Evidence of a number of CPU-Z benchmark runs using a system based upon an Intel Core i7-13700K engineering sample (ES) have turned up on-line. Images and videos recording a PC’s screen appear to show an overclocked
Raptor Lake, or 13th gen Intel Core processor, being pushed to 6GHz on all performance cores (P-cores). Moreover, the benchmark scores are very impressive.
The headlining clock speed of 6GHz was achieved on the purported Intel Core i7-13700K with efficiency cores (E-cores) disabled. This is a popular methodology used by
overclockers to get peak performance in some scenarios, as it seems to provide a little more headroom. A core voltage of 1.421V was set. The screenshot reports the CPU core temperatures between 25°C and 37°C, so this picture was likely snapped sometime after the benchmark run had completed.

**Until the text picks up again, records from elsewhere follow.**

Relaxed surfaces of BCuCdS3 (Cc)

Miller indices refer to the conventional cell with roughly a = 6.0 Å, b = 10.3 Å, c = 7.9 Å, beta = 117.9°. A slab's termination, or an adsorbate's site, needn't be the most stable one. Unless it was free, the lattice is the bulk crystal's, which may come from another functional.

A (11-2) slab (12 B, 12 Cd, 12 Cu and 36 S atoms), relaxed in r2SCAN+rVV10 with the first 28 atoms held:
72
Lattice="-4.5032 10.1499 0 -12.0393 0 0 0 0 24.6799" pbc="T T F"
Cd -7.981 1.106 10.632
Cd -1.961 1.106 10.632
Cu -10.914 4.98 10.619
Cu -4.894 4.98 10.619
S -9.951 2.999 11.133
S -3.931 2.999 11.133
S -11.331 8.875 11.171
S -5.312 8.875 11.171
Cu -15.112 9.191 11.363
Cu -9.092 9.191 11.363
S -13.982 7.285 11.814
S -7.962 7.285 11.814
B -12.186 7.449 11.944
B -6.166 7.449 11.944
Cd -13.979 4.518 12.066
Cd -7.96 4.518 12.066
B -10.863 1.962 12.3
B -4.844 1.962 12.3
S -12.664 2.21 12.541
S -6.644 2.21 12.541
S -11.27 6.048 12.678
S -5.25 6.048 12.678
S -9.967 0.552 13.041
S -3.948 0.552 13.041
Cu -7.838 1.003 14.048
Cu -1.818 1.003 14.048
Cd -9.408 7.279 14.061
Cd -3.388 7.279 14.061
S -12.929 6.648 7.398
S -9.91 2.507 7.544
S -4.047 2.638 7.585
Cd -11.318 4.573 7.651
S -7.075 7.118 7.666
S -6.648 0.932 8.109
S -0.518 0.832 8.163
B -4.83 1.265 8.339
Cu -1.941 2.604 8.317
B -10.759 1.116 8.378
Cu -7.842 2.81 8.435
Cd -11.664 8.555 8.599
B -13.98 5.828 8.688
Cd -4.983 8.313 8.655
B -7.827 5.885 8.76
Cu -8.794 8.126 8.815
S -9.68 6.092 8.966
S -3.666 6.128 8.992
S -14.331 9.952 9.255
S -3.916 0.029 9.359
S -13.143 4.389 9.546
S -6.966 4.517 9.615
Cu -6.167 4.731 14.213
S -8.385 4.88 14.606
S -5.254 9.206 14.745
S -2.312 4.91 15.115
S -10.899 3.177 15.442
Cu -12.147 5.086 15.431
S -5.087 3.321 15.544
Cd -10.804 0.633 15.552
B -3.281 3.39 15.575
Cd -4.482 0.374 15.677
S -7.024 0.13 15.861
B -9.251 3.814 15.904
S -11.243 7.091 15.931
B -12.231 8.591 15.902
B -6.141 8.189 15.984
S -2.422 1.89 16.093
S -7.938 8.172 16.169
S -14.058 8.559 16.169
Cu -3.108 6.586 16.441
Cd -6.666 5.08 16.953
S -5.2 7.045 17.096
S -8.522 3.613 17.504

Moving onto the scores, the CPU-Z single threaded (1t) test result was a fantastic 983 points. This is far higher than any Alder Lake chip at stock speeds. For example, the direct ancestor of this Raptor Lake CPU, the i7-12700K, scores just 790 in CPU-Z 1t tests. Even the mighty i9-129090KF only scores 819. Last but not least, a leak of a CPU-Z 1t score from an
Intel Core i9-13900K, running eight P-cores at 5.5GHz achieved 892 in the CPU-Z 1t tests.
Moving along to dissect the multithreaded (nT) test results shown in the screenshots, the best result was a score of 12,896 points. For this result, the overclocker had all 16 physical cores enabled. The eight P-cores ran at 5.8GHz, and the eight E-cores ran at 3.7GHz. 1.5V was used to drive the chip in this config, but again we only get to see post-benchmarking core temperatures.
For some perspective on this nT test result, it is better than any official CPU-Z score out there for any factory clocked 16-, 20-, 24-, or 32-core CPUs, according to the official
CPU-Z validator site.
The above results, courtesy of
Esperonslaie, are all the more impressive as the overclocker appears to have used Intel 600-series chipset motherboards, with BIOS files that aren’t yet optimized for Raptor Lake performance. Though information about Intel’s 14th gen Meteor Lake has stolen some excitement from the 13th gen release, indications are building that Raptor Lake will be more than just a filler.